Excellence is Not Optional! Print
Thursday, 15 March 2007 06:49

Written by Keith Strohm

In the wonderful discussion that has ensued in the comment box of the Christian Music post, one of the things we have been talking about is the issue of quality. I've been thinking and reflecting quite a bit on the notion of quality and ministry (not just in music, but in all areas of apostolic endeavor). For a variety of reasons, the unspoken Catholic cultural norm seems to be that poor or sub-standard quality is acceptable because what we are doing is a ministry and we shoud be grateful that a number of folks have stepped up to volunteer. It's almost as if we are embarassed to hold ourselves to a high standard.

I think, first off, that part of the issue is how we view the work of ministry--the notion that individuals are simply volunteers and not competent lay apostles called and gifted by God for very particular and powerful vocations in the world. Seen as simply volunteers, men and women get a pass for just showing up. This happened frequently in my last parish. When I remarked to one of the leaders of a music ministry group that we should have higher expectations (and formation) for those who help lead musical worship at Mass, her response was to say, "Well, they're just volunteers; they don't do this for a living, you know."

And yet, if we take the theology of Stewardship seriously, we are called to give our first fruits, the best we have to offer, to the Lord and His work! What I hear when I engage with the theology of Stewardship is that excellence is not optional. What we do for the Lord (which is to say, all that we do) should be undertaken wholeheartedly, surrendering all that we have to the Lord for the sake of other people.

This excellence needs to extend not just to "product" (what we are offering), but also to "process" (how we are offering it). Why? Because if we are serious about the Lord's command to go out and be salt and leaven for the world, we must compete with the other offerings that the world presents to men and women, offerings that are often packaged carefully and have a great deal of resources put behind them.
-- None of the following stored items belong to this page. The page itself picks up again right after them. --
Relaxed structures from a DFT study of an adlayer of Cp on Al/Sc-terminated Al3Sc(111)

They can include metastable forms and reference structures, such as a clean host or a free molecule. Learned potentials proposed many of the starting structures, and made any amorphous part.

A slab (Al84C15H15Sc28), relaxed in rev-vdW-DF2 with the first 56 atoms held:
142
Lattice="15.3199 0 0 -7.66 13.2674 0 0 0 25" pbc="T T F"
Sc 0 0 6
Al 7.66 0 6
Al 2.736 0.948 6
Al 10.396 0.948 6
Sc 5.471 1.895 6
Al 13.131 1.895 6
Al 0.547 2.843 6
Al 8.207 2.843 6
Al 3.283 3.791 6
Sc 10.943 3.791 6
Al -1.641 4.738 6
Al 6.019 4.738 6
Sc 1.094 5.686 6
Al 8.754 5.686 6
Al -3.83 6.634 6
Al 3.83 6.634 6
Al -1.094 7.581 6
Sc 6.566 7.581 6
Al 1.641 8.529 6
Al 9.301 8.529 6
Sc -3.283 9.477 6
Al 4.377 9.477 6
Al -0.547 10.424 6
Al 7.113 10.424 6
Al -5.471 11.372 6
Sc 2.189 11.372 6
Al -2.736 12.32 6
Al 4.924 12.32 6
Al 6.019 0.316 8.364
Al 13.678 0.316 8.364
Al 1.094 1.264 8.364
Sc 8.754 1.264 8.364
Al 3.83 2.211 8.364
Al 11.49 2.211 8.364
Sc -1.094 3.159 8.364
Al 6.566 3.159 8.364
Al 1.641 4.107 8.364
Al 9.301 4.107 8.364
Sc 4.377 5.054 8.364
Al 12.037 5.054 8.364
Al -0.547 6.002 8.364
Al 7.113 6.002 8.364
Al 2.189 6.95 8.364
Sc 9.848 6.95 8.364
Al -2.736 7.897 8.364
Al 4.924 7.897 8.364
Sc 0 8.845 8.364
Al 7.66 8.845 8.364
Al -4.924 9.793 8.364
Al 2.736 9.793 8.364
Al -2.189 10.74 8.364
Sc 5.471 10.74 8.364
Al 0.547 11.688 8.364
Al 8.207 11.688 8.364
Sc -4.377 12.636 8.364
Al 3.283 12.636 8.364
Sc 12.039 0.638 10.721
Sc 2.187 2.529 10.729
Sc 7.666 4.426 10.717
Sc -2.186 6.322 10.739
Sc 3.279 8.208 10.719
Sc 8.757 10.113 10.731
Sc -1.095 12.002 10.725
Al 6.544 11.985 10.749
Al 4.384 0.64 10.834
Al -0.559 1.619 10.77
Al 7.094 1.594 10.804
Al 9.825 2.499 10.759
Al 4.924 3.461 10.806
Al 12.625 3.477 10.772
Al -0.026 4.402 10.774
Al 2.774 5.362 10.755
Al 10.4 5.402 10.755
Al 5.481 6.335 10.812
Al 0.528 7.295 10.76
Al 8.202 7.27 10.822
Al -4.39 8.188 10.754
Al -1.603 9.147 10.76
Al 6.033 9.149 10.798
Al 1.104 10.118 10.83
Al -3.846 11.086 10.758
Al 3.817 11.065 10.801
Al -5.989 12.946 10.756
Al 1.652 12.943 10.804
Sc -0.004 0.01 13.048
Al 7.699 0.078 13.039
Al 5.951 4.75 13.045
Sc -3.281 9.463 13.046
Al 4.428 9.535 13.034
Al 2.668 0.863 13.126
Al 10.38 1.031 13.129
Sc 10.964 3.796 13.052
Al 3.25 3.877 13.134
Sc 1.078 5.684 13.051
Al 8.851 5.672 13.134
Al 9.405 8.499 13.121
Al 7.083 10.509 13.126
Al -2.798 12.246 13.147
Al 4.999 12.314 13.128
Al 8.268 2.837 13.167
Al 3.786 6.585 13.162
Al 1.582 8.473 13.15
Al -0.598 10.349 13.151
Al 13.143 1.915 13.287
Al 0.532 2.849 13.294
Al -1.633 4.722 13.286
Al -3.829 6.632 13.287
Al -1.087 7.588 13.292
Al -5.474 11.368 13.298
Sc 6.596 7.599 13.541
Sc 2.181 11.387 13.54
Sc 5.428 1.893 13.563
C 4.345 1.122 15.737
C 7.883 7.806 15.73
C 2.81 12.462 15.747
H 11.033 0.123 15.826
H 3.488 0.453 15.796
C 5.709 0.724 15.789
C 4.298 2.542 15.752
C 5.636 3.021 15.824
H 3.395 3.145 15.824
H 7.706 5.579 15.845
C 7.217 6.548 15.757
C 5.818 6.796 15.811
H 8.958 7.954 15.805
C 5.619 8.2 15.801
C 6.895 8.827 15.754
H 7.091 9.894 15.842
C 2.29 10.221 15.785
C 1.071 10.956 15.783
C 3.362 11.154 15.773
C 1.393 12.337 15.76
C 6.505 1.901 15.852
H 5.938 4.056 15.943
H 5.031 6.054 15.922
H 4.661 8.697 15.919
H 2.373 9.141 15.891
H 0.075 10.529 15.891
H 4.421 10.925 15.861
H -1.599 12.966 15.882
H 0.691 13.16 15.852
H 7.584 1.948 15.979

A slab (Al84C15H15Sc28), relaxed in rev-vdW-DF2 with the first 56 atoms held:
142
Lattice="15.3199 0 0 -7.66 13.2674 0 0 0 25" pbc="T T F"
Sc 0 0 6
Al 7.66 0 6
Al 2.736 0.948 6
Al 10.396 0.948 6
Sc 5.471 1.895 6
Al 13.131 1.895 6
Al 0.547 2.843 6
Al 8.207 2.843 6
Al 3.283 3.791 6
Sc 10.943 3.791 6
Al -1.641 4.738 6
Al 6.019 4.738 6
Sc 1.094 5.686 6
Al 8.754 5.686 6
Al -3.83 6.634 6
Al 3.83 6.634 6
Al -1.094 7.581 6
Sc 6.566 7.581 6
Al 1.641 8.529 6
Al 9.301 8.529 6
Sc -3.283 9.477 6
Al 4.377 9.477 6
Al -0.547 10.424 6
Al 7.113 10.424 6
Al -5.471 11.372 6
Sc 2.189 11.372 6
Al -2.736 12.32 6
Al 4.924 12.32 6
Al 6.019 0.316 8.364
Al 13.678 0.316 8.364
Al 1.094 1.264 8.364
Sc 8.754 1.264 8.364
Al 3.83 2.211 8.364
Al 11.49 2.211 8.364
Sc -1.094 3.159 8.364
Al 6.566 3.159 8.364
Al 1.641 4.107 8.364
Al 9.301 4.107 8.364
Sc 4.377 5.054 8.364
Al 12.037 5.054 8.364
Al -0.547 6.002 8.364
Al 7.113 6.002 8.364
Al 2.189 6.95 8.364
Sc 9.848 6.95 8.364
Al -2.736 7.897 8.364
Al 4.924 7.897 8.364
Sc 0 8.845 8.364
Al 7.66 8.845 8.364
Al -4.924 9.793 8.364
Al 2.736 9.793 8.364
Al -2.189 10.74 8.364
Sc 5.471 10.74 8.364
Al 0.547 11.688 8.364
Al 8.207 11.688 8.364
Sc -4.377 12.636 8.364
Al 3.283 12.636 8.364
Sc 12.042 0.638 10.73
Sc 2.19 2.528 10.725
Sc 7.66 4.419 10.731
Al 10.39 5.4 10.748
Sc -2.192 6.322 10.733
Sc 3.284 8.216 10.706
Sc 8.759 10.115 10.726
Sc -1.097 12.006 10.726
Al 4.352 0.607 10.774
Al -0.556 1.607 10.754
Al 7.145 1.578 10.756
Al 9.827 2.511 10.75
Al 4.912 3.511 10.751
Al 12.618 3.469 10.752
Al 0.007 4.431 10.824
Al 2.72 5.369 10.81
Al 5.489 6.325 10.812
Al 0.547 7.25 10.809
Al 8.203 7.271 10.825
Al -4.393 8.192 10.759
Al 6.035 9.15 10.807
Al -1.599 9.158 10.756
Al 1.103 10.13 10.813
Al -3.84 11.093 10.772
Al 3.819 11.071 10.806
Al 6.545 11.98 10.753
Al -5.978 12.949 10.774
Al 1.646 12.947 10.823
Sc 5.463 1.897 13.05
Sc 10.944 3.795 13.037
Sc 0.011 0 13.051
Al 7.626 0.102 13.132
Al 10.349 1.051 13.123
Al 0.48 2.771 13.126
Al 3.357 3.783 13.134
Al -1.7 4.654 13.125
Al 5.963 4.686 13.137
Al 8.864 5.686 13.126
Al 3.85 6.578 13.058
Al -1.118 7.666 13.144
Al 1.582 8.547 13.06
Al 9.403 8.516 13.128
Sc -3.28 9.492 13.051
Al 4.422 9.53 13.053
Al -0.589 10.376 13.141
Al 7.094 10.5 13.134
Al 5.009 12.306 13.132
Al 2.736 0.937 13.296
Al 13.128 1.896 13.293
Al 8.206 2.853 13.294
Al -3.823 6.64 13.297
Al -5.453 11.39 13.295
Al -2.749 12.337 13.297
Sc 1.065 5.67 13.546
Sc 6.597 7.578 13.547
Sc 2.188 11.415 13.548
C 1.253 4.405 15.734
C -0.05 4.978 15.73
C 7.718 6.939 15.741
C 7.604 8.359 15.739
C 1.07 12.007 15.746
C 2.302 12.72 15.733
H 10.071 0.533 15.808
H 1.486 3.343 15.805
H -0.985 4.426 15.801
C 2.197 5.466 15.802
C 0.091 6.39 15.781
C 6.409 6.392 15.788
H 8.648 6.378 15.816
C 1.481 6.692 15.823
C 5.483 7.472 15.818
C 6.221 8.685 15.797
H 8.427 9.067 15.812
C 2.782 10.473 15.818
C 1.369 10.619 15.808
C 3.358 11.773 15.777
H 0.077 12.446 15.827
H 3.272 5.343 15.906
H 6.166 5.336 15.887
H -0.723 7.106 15.882
H 4.406 7.383 15.941
H 3.328 9.541 15.94
H 5.814 9.688 15.897
H 0.638 9.82 15.914
H 4.417 12.008 15.873
H 1.911 7.682 15.952

A slab (Al84C15H15Sc28), relaxed in rev-vdW-DF2 with the first 56 atoms held:
142
Lattice="15.3199 0 0 -7.66 13.2674 0 0 0 25" pbc="T T F"
Sc 0 0 6
Al 7.66 0 6
Al 2.736 0.948 6
Al 10.396 0.948 6
Sc 5.471 1.895 6
Al 13.131 1.895 6
Al 0.547 2.843 6
Al 8.207 2.843 6
Al 3.283 3.791 6
Sc 10.943 3.791 6
Al -1.641 4.738 6
Al 6.019 4.738 6
Sc 1.094 5.686 6
Al 8.754 5.686 6
Al -3.83 6.634 6
Al 3.83 6.634 6
Al -1.094 7.581 6
Sc 6.566 7.581 6
Al 1.641 8.529 6
Al 9.301 8.529 6
Sc -3.283 9.477 6
Al 4.377 9.477 6
Al -0.547 10.424 6
Al 7.113 10.424 6
Al -5.471 11.372 6
Sc 2.189 11.372 6
Al -2.736 12.32 6
Al 4.924 12.32 6
Al 6.019 0.316 8.364
Al 13.678 0.316 8.364
Al 1.094 1.264 8.364
Sc 8.754 1.264 8.364
Al 3.83 2.211 8.364
Al 11.49 2.211 8.364
Sc -1.094 3.159 8.364
Al 6.566 3.159 8.364
Al 1.641 4.107 8.364
Al 9.301 4.107 8.364
Sc 4.377 5.054 8.364
Al 12.037 5.054 8.364
Al -0.547 6.002 8.364
Al 7.113 6.002 8.364
Al 2.189 6.95 8.364
Sc 9.848 6.95 8.364
Al -2.736 7.897 8.364
Al 4.924 7.897 8.364
Sc 0 8.845 8.364
Hf 5.301 2.744 6.718
Hf 0.756 5.061 6.786
Hf 7.685 7.344 6.8
Hf 3.092 9.645 6.762
O 2.108 11.431 7.025
O 8.941 2.231 7.133
O 4.332 4.519 7.111
O 6.696 9.116 7.094
O 11.301 6.858 7.239
O 10.855 10.268 7.644
O 6.188 1.032 7.655
O 1.62 3.346 7.666
O 8.554 5.642 7.763
O 3.989 7.939 7.766
O 0.074 1.275 7.943
O 4.761 10.498 7.938
O 6.988 3.616 7.992
O 2.423 5.906 8.048
O 9.33 8.186 8.042
O 8.801 0.078 8.53
O 4.267 2.429 8.53
O 1.995 9.287 8.525
O 11.123 4.702 8.604
O 6.662 7.039 8.688
Hf 7.856 1.865 8.935
Hf 1.069 11.107 8.889
Hf 3.298 4.198 8.978
Hf 5.64 8.797 8.971
Hf 10.21 6.507 9.083
Hf 4.682 0.586 9.289
Hf 0.11 2.882 9.356
Hf 7.07 5.197 9.442
Hf 9.351 9.827 9.377
Hf 2.49 7.539 9.484
O 2.678 0.26 9.632
O 7.361 9.552 9.727
O 5.065 4.91 9.822
O 9.581 2.43 9.859
O 0.51 7.068 9.944
O 1.962 3.179 10.213
O 11.242 10.118 10.206
O 6.555 0.847 10.282
O 8.939 5.376 10.394
O 4.406 7.754 10.39
O 0.436 0.984 10.549
O 5.106 10.227 10.541
O 7.268 3.296 10.554
O 2.824 5.585 10.672
O 9.667 7.912 10.737
O 4.275 1.581 11.034
O 2.097 8.783 11.145
O 11.193 3.838 11.234
O 8.947 10.936 11.162
Hf 2.312 1.206 11.541
O 6.69 6.091 11.512
Hf 9.151 3.602 11.591
Hf 7.017 10.48 11.627
Hf 4.693 5.803 11.684
Hf 0.108 8.211 11.738
Hf 10.745 11.516 11.838
Hf 5.999 2.227 11.873
Hf 3.857 9.413 11.942
Hf 1.492 4.547 12.004
O 2.971 11.08 12.303
O 4.866 3.852 12.408
Hf 8.373 7.021 12.364
O 7.464 8.745 12.356
O 1.445 6.819 12.619
O 2.524 2.936 12.655
O 10.998 9.808 12.715
O 9.603 1.643 12.754
O 7.155 0.658 12.91
O 3.988 7.571 13.001
O 7.574 3.061 13.061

Now, I know there are folks here who are reading this and thinking that becoming too molded to the way the world does things could water down the gospel we are presenting, but excellence in quality does not automatically mean abandonment of gospel truths. I'm not advocating profligate spending to make things slick and shiny for the sake of being slick and shiny. Simple presentation is effective--and there is a world of difference between simple presentation and poor presentation. If we can't be bothered to present the richness of our relationship with God well, why should anyone be bothered to listen?
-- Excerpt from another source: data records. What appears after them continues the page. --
Relaxed structures: Fm-3m Au(100) on Ia-3 Mg3P2(110)

12 cells of Au(100) on 1 of Mg3P2(110), with [05-1] along [1-1-1]; the film is strained by +2.9% and −3.0% in the plane and −0.2% along its normal. The learned potential PET-MAD placed the film on the substrate, for up to three pairs of terminations. DFT then relaxed up to 6 Å on each side of the interface, with the rest of the substrate held and the rest of the film rigid, and the same atoms of each slab alone.

The interface (Au72Mg60P40), relaxed in r2SCAN+rVV10:
172
Lattice="10.365 0 0 -3.455 9.7722 0 0 0 44.8" pbc="T T F"
P 4.991 0.206 6.558
Mg 4.308 2.537 6.698
Mg 0.942 4.81 6.71
P 5.168 7.393 6.714
P 1.788 2.481 6.785
P -1.514 4.699 6.937
Mg 7.427 6.688 6.971
Mg 2.829 7.98 6.997
Mg -0.648 2.337 7.244
Mg 2.648 0.105 7.29
P 1.909 6.114 8.61
Mg 5.914 1.007 8.746
Mg 4.548 5.986 8.713
Mg 5.895 8.783 8.678
P -1.925 8.296 8.843
P 5.062 3.515 8.919
Mg 7.559 3.778 8.979
Mg -0.598 6.092 9.018
P 8.465 1.343 9.115
Mg 2.455 3.569 9.053
Mg -0.837 9.653 10.741
Mg 2.422 7.316 10.796
P 5.008 7.455 10.826
P 5.178 0.009 11.021
Mg -0.607 2.58 10.982
P -1.721 4.902 11.018
Mg 7.49 7.204 11.069
P 1.894 2.333 11.193
Mg 4.51 2.474 11.226
Mg 7.739 0.096 11.281
P -1.564 8.435 12.921
Mg 7.515 3.682 12.982
Mg -0.605 5.996 13.037
Mg 4.51 6.284 12.984
P 8.801 1.452 13.121
P 1.891 6.338 13.121
Mg 2.4 3.871 13.205
Mg 0.966 0.983 13.259
P 5.019 3.78 13.321
Mg 0.966 8.79 13.258
Mg 7.876 -0.001 14.961
P 8.474 5.002 15.037
Mg -2.626 7.52 15.015
Mg 4.284 2.156 15.182
P 1.727 2.443 15.236
P 5.182 7.329 15.236
Mg -0.829 2.73 15.291
P 1.891 9.657 15.436
Mg 5.944 4.887 15.512
Mg 2.626 7.139 15.458
P 8.801 1.106 17.152
Mg 2.489 3.903 17.214
Mg -0.966 5.869 17.215
Mg 1.055 1.015 17.268
P 5.019 3.434 17.352
P -1.891 8.32 17.352
Mg 0.605 8.662 17.436
Mg 6.305 1.204 17.491
Mg 5.855 8.374 17.489
P 1.564 6.223 17.552
Mg 9.31 2.413 19.247
Mg 6.081 4.79 19.192
P 1.564 2.558 19.268
Mg 2.85 7.458 19.413
P 5.182 0 19.468
Mg 4.06 2.314 19.523
P -1.728 4.886 19.468
Mg 0.829 4.982 19.744
P 5.346 7.214 19.668
Mg -2.4 7.36 19.689
Mg 1.067 1.336 21.409
P 5.346 3.534 21.387
Mg 0.576 8.569 21.447
Mg 6.306 1.1 21.504
P 8.803 1.429 21.537
P 1.899 6.361 21.57
Mg 7.865 3.879 21.7
Mg 4.413 5.843 21.718
Mg 5.857 8.736 21.689
P -1.907 8.623 21.833
Mg 0.95 4.875 23.341
P 4.978 0.13 23.483
Mg 4.294 2.624 23.49
P 1.753 2.45 23.63
Mg 7.728 7.011 23.718
P 5.198 7.271 23.695
Mg 2.683 7.706 23.71
Mg -0.756 2.231 23.831
P -1.554 4.738 23.866
Mg 2.486 0.027 24.031
P 1.904 6.029 25.424
P 8.251 1.09 25.55
Mg 4.454 5.883 25.695
Mg 5.779 0.786 25.79
Mg 7.612 3.589 25.807
Mg 5.862 8.626 25.796
P 5.001 3.388 25.866
Mg 2.201 3.494 25.917
P -1.853 8.34 25.867
Mg -0.614 5.936 25.954
Au -0.034 3.671 27.8
Au 1.7 6.111 27.837
Au 8.711 1.315 27.876
Au 5.667 6.858 27.915
Au -0.563 7.788 27.915
Au 3.412 8.496 27.856
Au -2.886 9.403 27.876
Au 6.222 2.664 28.021
Au 3.916 4.318 27.989
Au 7.994 5.196 27.97
Au 4.546 0.296 28.114
Au 2.181 1.956 28.119
Au 6.614 0.729 30.045
Au 8.259 3.163 30.047
Au 1.941 4.058 30.03
Au 5.987 4.817 30.017
Au -0.342 5.67 29.983
Au 3.673 6.402 29.997
Au 7.704 7.259 30.002
Au 1.36 7.987 30.026
Au 5.44 8.901 29.971
Au 0.157 1.506 30.056
Au 4.243 2.352 30.137
Au -0.96 9.668 30.116
Au -0.072 3.597 32.029
Au 3.394 8.451 32.023
Au 4.55 0.287 32.109
Au 8.558 1.128 32.133
Au 2.204 1.963 32.106
Au 6.263 2.773 32.109
Au 3.971 4.407 32.102
Au 8.002 5.213 32.075
Au 1.66 6.019 32.123
Au 5.679 6.84 32.066
Au -0.656 7.633 32.107
Au -2.968 9.254 32.118
Au 6.548 0.723 34.159
Au 0.214 1.538 34.159
Au 4.245 2.352 34.159
Au 8.275 3.166 34.159
Au 1.941 3.981 34.159
Au 5.972 4.795 34.159
Au -0.362 5.609 34.159
Au 3.669 6.424 34.159
Au 7.7 7.238 34.159
Au 1.365 8.052 34.159
Au 5.396 8.867 34.159
Au -0.938 9.681 34.159
Au 4.528 0.31 36.224
Au 8.559 1.124 36.224
Au 2.225 1.939 36.224
Au 6.256 2.753 36.224
Au -0.079 3.567 36.224
Au 3.952 4.382 36.224
Au 7.983 5.196 36.224
Au 1.649 6.011 36.224
Au 5.68 6.825 36.224
Au -0.654 7.639 36.224
Au 3.377 8.454 36.224
Au -2.958 9.268 36.224
Au 6.545 0.718 38.264
Au 0.211 1.532 38.264
Au 4.242 2.347 38.264
Au 8.273 3.161 38.264
Au 1.938 3.975 38.264
Au 5.969 4.79 38.264
Au -0.365 5.604 38.264
Au 3.666 6.418 38.264
Au 7.697 7.233 38.264
Au 1.363 8.047 38.264
Au 5.393 8.862 38.264
Au -0.941 9.676 38.264

The strained slab of Fm-3m Au(100) alone (Au72), relaxed in r2SCAN+rVV10:
72
Lattice="10.365 0 0 -3.455 9.7722 0 0 0 24" pbc="T T F"
Au 4.534 0.315 6.883
Au 8.565 1.13 6.883
Au 2.231 1.944 6.883
Au 6.261 2.758 6.883
Au -0.073 3.573 6.883
Au 3.958 4.387 6.883
Au 7.989 5.201 6.883
Au 1.655 6.016 6.883
Au 5.686 6.83 6.883
Au -0.648 7.644 6.883
Au 3.382 8.459 6.883
Au -2.952 9.273 6.883
Au 6.549 0.723 8.907
Au 0.215 1.537 8.907
Au 4.245 2.351 8.907
Au 8.276 3.166 8.907
Au 1.942 3.98 8.907
Au 5.973 4.794 8.907
Au -0.361 5.609 8.907
Au 3.67 6.423 8.907
Au 7.7 7.237 8.907
Au 1.366 8.052 8.907
Au 5.397 8.866 8.907
Au -0.937 9.681 8.907
Au 4.534 0.316 10.948
Au 8.565 1.13 10.948
Au 2.231 1.945 10.948
Au 6.261 2.759 10.948
Au -0.073 3.573 10.948
Au 3.958 4.388 10.948
Au 7.989 5.202 10.948
Au 1.655 6.016 10.948
Au 5.686 6.831 10.948
Au -0.649 7.645 10.948
Au 3.382 8.459 10.948
Au -2.952 9.274 10.948
Au 6.55 0.723 13.025
Au 0.216 1.537 13.025
Au 4.247 2.352 13.025
Au 8.278 3.166 13.025
Au 1.944 3.98 13.025
Au 5.975 4.795 13.025
Au -0.36 5.609 13.025
Au 3.671 6.423 13.025
Au 7.702 7.238 13.025
Au 1.368 8.052 13.025
Au 5.399 8.867 13.025
Au -0.935 9.681 13.025
Au 4.531 0.31 15.09
Au 8.562 1.124 15.09
Au 2.227 1.938 15.09
Au 6.258 2.753 15.09
Au -0.076 3.567 15.09
Au 3.955 4.382 15.09
Au 7.986 5.196 15.09
Au 1.651 6.01 15.09
Au 5.682 6.825 15.09
Au -0.652 7.639 15.09
Au 3.379 8.453 15.09
Au -2.955 9.268 15.09
Au 6.548 0.718 17.13
Au 0.214 1.532 17.13
Au 4.245 2.346 17.13
Au 8.275 3.161 17.13
Au 1.941 3.975 17.13
Au 5.972 4.79 17.13
Au -0.362 5.604 17.13
Au 3.669 6.418 17.13
Au 7.699 7.233 17.13
Au 1.365 8.047 17.13
Au 5.396 8.861 17.13
Au -0.938 9.676 17.13

The interface (Au72Mg60P40), relaxed in r2SCAN+rVV10:
172
Lattice="10.365 0 0 -3.455 9.7722 0 0 0 44.8" pbc="T T F"
P 1.97 6.042 6.533
P -1.824 8.316 6.721
Mg 5.913 1.076 6.823
P 4.918 3.377 6.798
Mg 4.399 5.837 6.918
Mg 6.279 9.114 6.917
P 8.389 1.398 6.954
Mg -0.38 6.368 7.064
Mg 2.368 3.721 7.184
Mg 7.32 3.669 7.281
Mg -0.865 9.647 8.559
Mg 2.407 7.288 8.666
P 5.074 7.511 8.674
Mg -0.622 2.533 8.843
P -1.613 4.895 8.888
Mg 7.602 7.211 8.866
P 1.683 9.751 8.934
P 1.855 2.284 9.14
Mg 7.687 0.139 9.178
Mg 4.47 2.453 9.18
P -1.575 8.423 10.847
Mg 7.545 3.701 10.9
Mg 4.535 6.312 10.872
P 8.79 1.45 11.039
Mg -0.594 6.023 10.985
P 1.907 6.345 11.039
Mg 2.387 3.877 11.126
Mg 0.948 0.952 11.193
P 5.031 3.797 11.228
Mg 0.928 8.777 11.184
Mg 7.876 -0.001 12.868
P 8.474 5.002 12.944
Mg -2.626 7.52 12.923
Mg 4.284 2.156 13.089
P 1.727 2.443 13.144
P 5.182 7.329 13.144
Mg -0.829 2.73 13.198
P 1.891 9.657 13.344
Mg 5.944 4.887 13.42
Mg 2.626 7.139 13.365
P 8.801 1.106 15.06
Mg 2.489 3.903 15.121
Mg -0.966 5.869 15.123
Mg 1.055 1.015 15.176
P 5.019 3.434 15.26
P -1.891 8.32 15.26
Mg 0.605 8.662 15.344
Mg 6.305 1.204 15.398
Mg 5.855 8.374 15.397
P 1.564 6.223 15.46
Mg 6.081 4.79 17.1
Mg 9.31 2.413 17.154
P 1.564 2.558 17.176
Mg 2.85 7.458 17.321
P 5.182 0 17.375
Mg 4.06 2.314 17.43
P -1.728 4.886 17.375
P 5.346 7.214 17.575
Mg -2.4 7.36 17.596
Mg 0.829 4.982 17.651
P 5.346 3.549 19.291
Mg 6.305 1.11 19.407
Mg 1.055 1.398 19.354
Mg 0.605 8.568 19.353
P 8.801 1.452 19.491
P 1.891 6.338 19.491
Mg 7.876 3.904 19.628
Mg 4.421 5.869 19.63
Mg 5.855 8.757 19.575
P -1.891 8.666 19.691
Mg 0.915 4.914 21.322
P 5.009 0.121 21.42
Mg 4.28 2.618 21.363
P 1.722 2.464 21.548
Mg 7.755 7.022 21.553
P 5.19 7.333 21.582
Mg 2.634 7.643 21.659
Mg 9.537 2.259 21.832
Mg 2.481 0.022 21.913
P -1.592 4.747 21.86
Mg 4.497 5.84 23.524
P 1.886 6.032 23.507
Mg 5.979 8.797 23.53
Mg 5.902 0.978 23.63
P 5.012 3.414 23.701
Mg 2.374 3.56 23.741
P -1.882 8.295 23.726
P 8.424 1.305 23.889
Mg 7.505 3.747 23.899
Mg -0.588 6.105 23.922
P 4.985 7.348 25.445
P 1.769 2.113 25.627
Mg 2.427 7.11 25.749
Mg -0.851 9.54 25.681
Mg -0.684 2.391 25.847
P -1.677 4.874 25.896
Mg 7.48 7.274 25.906
P 1.713 9.687 25.892
Mg 4.274 2.665 26.016
Mg 4.387 9.745 26.013
Au -3.431 9.732 27.704
Au -0.427 4.159 27.917
Au 3.551 4.903 27.935
Au 7.409 5.49 27.921
Au 5.191 7.226 27.865
Au 4.08 0.801 28.028
Au 1.904 2.622 27.954
Au -1.21 8.098 27.964
Au 2.83 8.814 28.044
Au 8.205 1.625 28.088
Au 1.181 6.458 28.064
Au 5.804 3.191 28.156
Au 2.042 0.395 30.006
Au -0.152 2.064 30.026
Au 7.186 7.673 29.995
Au 4.927 9.276 30.011
Au 6.11 1.147 30.11
Au 3.759 2.782 30.127
Au 7.872 3.636 30.118
Au 1.458 4.442 30.106
Au 5.552 5.315 30.07
Au -0.87 6.079 30.076
Au 3.224 6.906 30.081
Au 0.824 8.494 30.103
Au -3.424 9.739 32.023
Au 4.068 0.758 32.139
Au 8.129 1.573 32.111
Au 5.8 3.228 32.13
Au 3.507 4.863 32.082
Au 7.523 5.672 32.141
Au 1.191 6.48 32.138
Au -1.163 8.113 32.12
Au 2.91 8.92 32.129
Au 1.766 2.39 32.176
Au -0.537 4.041 32.158
Au 5.224 7.312 32.161
Au 2.051 0.371 34.193
Au 6.082 1.185 34.193
Au -0.252 1.999 34.193
Au 3.779 2.814 34.193
Au 7.81 3.628 34.193
Au 1.476 4.442 34.193
Au 5.506 5.257 34.193
Au -0.828 6.071 34.193
Au 3.203 6.886 34.193
Au 7.234 7.7 34.193
Au 0.9 8.514 34.193
Au 4.931 9.329 34.193
Au 4.063 0.772 36.257
Au 8.093 1.586 36.257
Au 1.759 2.401 36.257
Au 5.79 3.215 36.257
Au -0.544 4.029 36.257
Au 3.487 4.844 36.257
Au 7.518 5.658 36.257
Au 1.183 6.472 36.257
Au 5.214 7.287 36.257
Au -1.12 8.101 36.257
Au 2.911 8.915 36.257
Au -3.423 9.73 36.257
Au 2.049 0.365 38.297
Au 6.08 1.18 38.297
Au -0.255 1.994 38.297
Au 3.776 2.809 38.297
Au 7.807 3.623 38.297
Au 1.473 4.437 38.297
Au 5.504 5.252 38.297
Au -0.83 6.066 38.297
Au 3.2 6.88 38.297
Au 7.231 7.695 38.297
Au 0.897 8.509 38.297
Au 4.928 9.323 38.297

The reality of lay apostolates being what they are, I'm also not advocating the need for perfection right out of the gate. In the early days of the Catherine of Siena Institute, for example, I'm sure things were held together by duct tape and prayer. However, a committment to continued excellence and improvement of what we have to offer (that is to say, the principles of solid stewardship) is fundamental to the living out of our vocations. What God has called us to do, He calls us to do well!

Excellence in process is also central to our response to God. The principles of Stewardship call us to work toward the maximum result from the resources we have been given (check out the Parable of the Talents sometime). Part of that comes from how we manage the ministries we have been given (whether a "formal" apostolate or the (super)natural extension of just living our lives.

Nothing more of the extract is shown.